Composability is theoretically distinct from scaling, but is only sustainable if transaction costs remain low, otherwise increasing activity on the network leads to diminishing returns as fees eat into principal value. This is what happened on Ethereum: even though it is still theoretically possible to arbitrage-using-an-Aave-flash-loan-to-short-on-Kwenta-powered-by-inverse-instruments-on-Synthetix in a single atomic transaction, the gas fee would be eye-watering. Because of this, many projects have shut down or launched on different chains: a technological Babel event that left Web3 speaking many different languages and fractured scarce security and liquidity resources.
High fees also impose significant restrictions on the growth and development of DAOs. For example, it’s notable that DAOs have not adopted dividends as a way of conferring value to members - despite it being well attested by companies - because it is too expensive to airdrop millions of transactions to token holders. Instead, DAOs have tended to use funds to burn tokens in a single transaction to elevate the price of the remaining holdings, but this is sub-optimal compared to dividends and has several significant downsides such as destabilizing a token’s monetary policy and artificially increasing interest rates.

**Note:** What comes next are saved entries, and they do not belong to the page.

| crystal | space group | case | functional | remark | result | experiment |
|---|---|---|---|---|---|---|
| Sr2FeO3H | Immm | - | HSE06 hybrid DFT | - | highest spin moment of any atom 3.979 μ_B | - |
| NiSr2O4 | I4/mmm, no. 139 | spins alternating (101) planes | HSE06 hybrid DFT | - | highest spin moment of any atom 0.645 μ_B | - |
| RhMgCa2O6 | R-3, no. 148 | -1.2% biaxial strain in the (0001) plane | r2SCAN meta-GGA | not the ground state | highest spin moment of any atom 1.477 μ_B; energy difference ΔE with respect to the unstrained lattice 3.419 meV atom⁻¹; average in-plane stress (σxx + σyy)/2 (tensile > 0) -3.718 GPa | - |
| NpO2F2 | R-3m | - | HSE06+D3(BJ) | - | highest spin moment of any atom 0.763 μ_B | - |
| MnS6F2 | C2/m, no. 12 | -2.4% biaxial strain in the (010) plane | M11 | - | highest spin moment of any atom 4.780 μ_B | - |
| NiLi2Br5 | Cm, no. 8 | -0.8% biaxial strain in the (010) plane | r2SCAN meta-GGA | - | highest spin moment of any atom 0.715 μ_B | - |
| C4H12Br4CuN2 | C2/c, no. 15 | at 9 GPa | r2SCAN+D3(BJ) | - | highest spin moment of any atom 0.472 μ_B | - |
| C30H15IN9 | P1, no. 1 | at 4 GPa | HSE06+D3(BJ) | doubtful: a missing or small moment may come from starting with too little spin, or none | highest spin moment of any atom 0.000 μ_B | - |
| MnCN2 (manganese carbodiimide) | R-3m, no. 166 | - | DFT (PBEsol) | - | highest spin moment of any atom 4.218 μ_B | - |
| HgAgCr4Se8 | F-43m, no. 216 | spins parallel | r2SCAN meta-GGA | - | highest spin moment of any atom 2.928 μ_B | - |
| MnCuNaSe2 | Cm, no. 8 | +1.6% biaxial strain in the (001) plane | N12 | - | highest spin moment of any atom 3.954 μ_B | - |
| Mn2Pb2STe3 | C2/m, no. 12 | on the lattice of Pb2Cd2STe3 | DFT (PBEsol) | - | highest spin moment of any atom 4.217 μ_B | - |
| CoPt2Pd | P4/mmm | spins up-up-down-down | DFT (PBEsol) | - | highest spin moment of any atom 1.804 μ_B; electronic density of states near the Fermi level (within about 0.4 eV) 1.413 states/eV per atom | - |
| double perovskite RuLa2LiO6 | - | - | TM | - | highest spin moment of any atom 1.922 μ_B; median optical transition energy E_med 6.067 eV | ordered moment = 2.2 μB (powder, for Ru, neutron diffraction) |
| NiLiK2F6 | Fm-3m, no. 225 | - | r2SCAN meta-GGA | - | highest spin moment of any atom 2.140 μ_B | - |
| Sm3LaN4 | Pm-3m, no. 221 | - | HSE06 hybrid DFT | - | highest spin moment of any atom 4.970 μ_B | - |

The Ethereum ecosystem has fought back against high fees by experimenting with a modular architecture that removes expensive smart contract code execution onto parallel networks - collectively known as Layer 2 (L2) - and only posts the final results back to L1. A token swap on Arbitrum, for example, costs 1600 gwei compared to 120000 gwei on Ethereum. This kind of 75x fee reduction is typical and, understandably, luring a huge amount of activity away from L1. L2Beat shows that the Total Value Locked (TVL) in L2 rose 700x in 2021, from $9m to a peak of $7bn.
Sidechains
The emergence of L2 solutions has been less disruptive to the Ethereum ecosystem than it might have been because, even though they operate independently with their own consensus mechanisms, many of these networks are compatible with Ethereum's runtime engine - the Ethereum Virtual Machine (EVM) - and can operate as 'sidechains' with two-way ‘bridges’ between themselves and Ethereum Mainnet. Solidity - Ethereum's smart contract language - compiles directly into EVM bytecode, so by replicating EVM compatibility, chains like Harmony and Polygon have enabled developers to redeploy their dApps without having to refactor their code too drastically. This enables non-fungible token (NFT) drops, voting, and other mass-transaction events to happen without affecting Ethereum Mainnet and at a much lower cost. Since deploying on Polygon and Harmony, the cost of launching a DAO on Aragon has dropped 5000x and resulted in a 5x acceleration in the number of DAOs created so far.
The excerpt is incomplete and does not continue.